Is there a zeitgeist in the air? Or a peculiar form of artsy-fartsy in-breeding swirling about?
First off, for his brilliant FAR FROM HEAVEN, director Todd Haynes has aped the style of ’50s melodrama king Douglas Sirk, down to the anachronistic dialogue, lush cinematography and pristine sets and costumes.

Released the same week as FAR FROM HEAVEN, was the Eminem-starring 8 MILE, which includes among other things a scene of Kim Basinger painting her toenails and watching an apropos movie on TV: IMITATION OF LIFE, Sirk’s 1959 look at racial tension in America.

While Eminem was the most talked about aspect of 8 MILE, the film was directed by — and the sole reason I wanted to see the movie at all — Curtis Hanson, who previously directed the wickedly amusing WONDER BOYS, which featured Michael Douglas’s best performance in years.

Hanson, however, more recently popped up as an actor in a bit part in the genius ADAPTATION, appearing as Meryl Streep’s husband for a few scenes.

_ _ _ _

▶ [LIST OF TASKS]
1. According to the film commentary, which 1959 movie is Kim Basinger watching on TV in a scene of 8 MILE?
2. Check each statement against the film commentary, answering yes if it agrees or no if it does not, and quote the deciding words: (a) FAR FROM HEAVEN and 8 MILE came out in the same week; (b) Curtis Hanson had a leading role in ADAPTATION; (c) WONDER BOYS was directed by Curtis Hanson.

▶ [MATERIAL SUPPLIED]

_ _ _ _

compound & symmetry & method & predicted least direct gap [eV] \\
\hline
Ti3H6C9O13 & Pnma & ML-r2SCAN+rVV10 & 1.43 \\
RuBr₃ & P-1 & ML-r2SCAN+U+rVV10 & 0.59 \\
Li₂Al₃SbO₅F₄ & P2₁2₁2₁ & ML-HSE & 5.55 \\
KPaBr₆ & P2₁/m & ML-r2SCAN+rVV10 & 2.14 \\
Sr₃TeO₆ & C2/c & ML-HSE & 5.17 \\
Nb₂OF₈ & P2/c & ML-HSE & 6.11 \\
KNaScBO4 & R3m & ML-HSE & 5.23 \\
Na3In3Bi2Se3O18 & P321 & ML-HSE & 3.71 \\
K₂MgGeTe₄ & Pnma & ML-r²SCAN & 1.19 \\
TlRb₂CuF₆ & P2₁/c & ML-r²SCAN & 0.52 \\
C₁₆H₁₈NO₃P & P-1 & ML-r2SCAN+rVV10 & 3.71 \\
Na₃NiScVMo₂O₈ & C222 & ML-r2SCAN+U & 1.74 \\
FeOCl-type ZrNBr & - & ML-r2SCAN+rVV10 & 2.20 \\
KMo(PO4)F2 & P-1 & ML-r2SCAN+rVV10 & 1.12 \\
AgNi₂FeF₈ & P1 & ML-HSE & 2.62 \\
Sr₇CaHf₄Ti₄N₁₆ & Cm & ML-r²SCAN & 1.32 \\
Ge₂₂H₁₆N₂O₁₂ & P-1 & ML-r2SCAN+rVV10 & 2.07 \\
LiBaCeTe3 & Cmcm & ML-r2SCAN+rVV10 & 0.83 \\
La₃Zn₃AsGe₂O₁₄ & P321 & ML-HSE & 4.88 \\
Y₅O₂NS₄ & C2/m & ML-r²SCAN & 2.17 \\
HInSnS₄ & Imma & ML-HSE & 1.65 \\
Na3CuO2 & Ibam & ML-HSE & 2.82 \\
CuGaGeS₄ & Cmcm & ML-HSE & 2.04 \\
Ba3Na2Li4Sn3S12 & P-1 & ML-HSE & 3.48 \\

_ _ _ _

▶ [RESULTS FOR THE EXERCISE]
1. IMITATION OF LIFE

2.
(a) Yes: "Released the same week as FAR FROM HEAVEN, was the Eminem-starring 8 MILE"
(b) No: "popped up as an actor in a bit part in the genius ADAPTATION"
(c) Yes: "Curtis Hanson, who previously directed the wickedly amusing WONDER BOYS"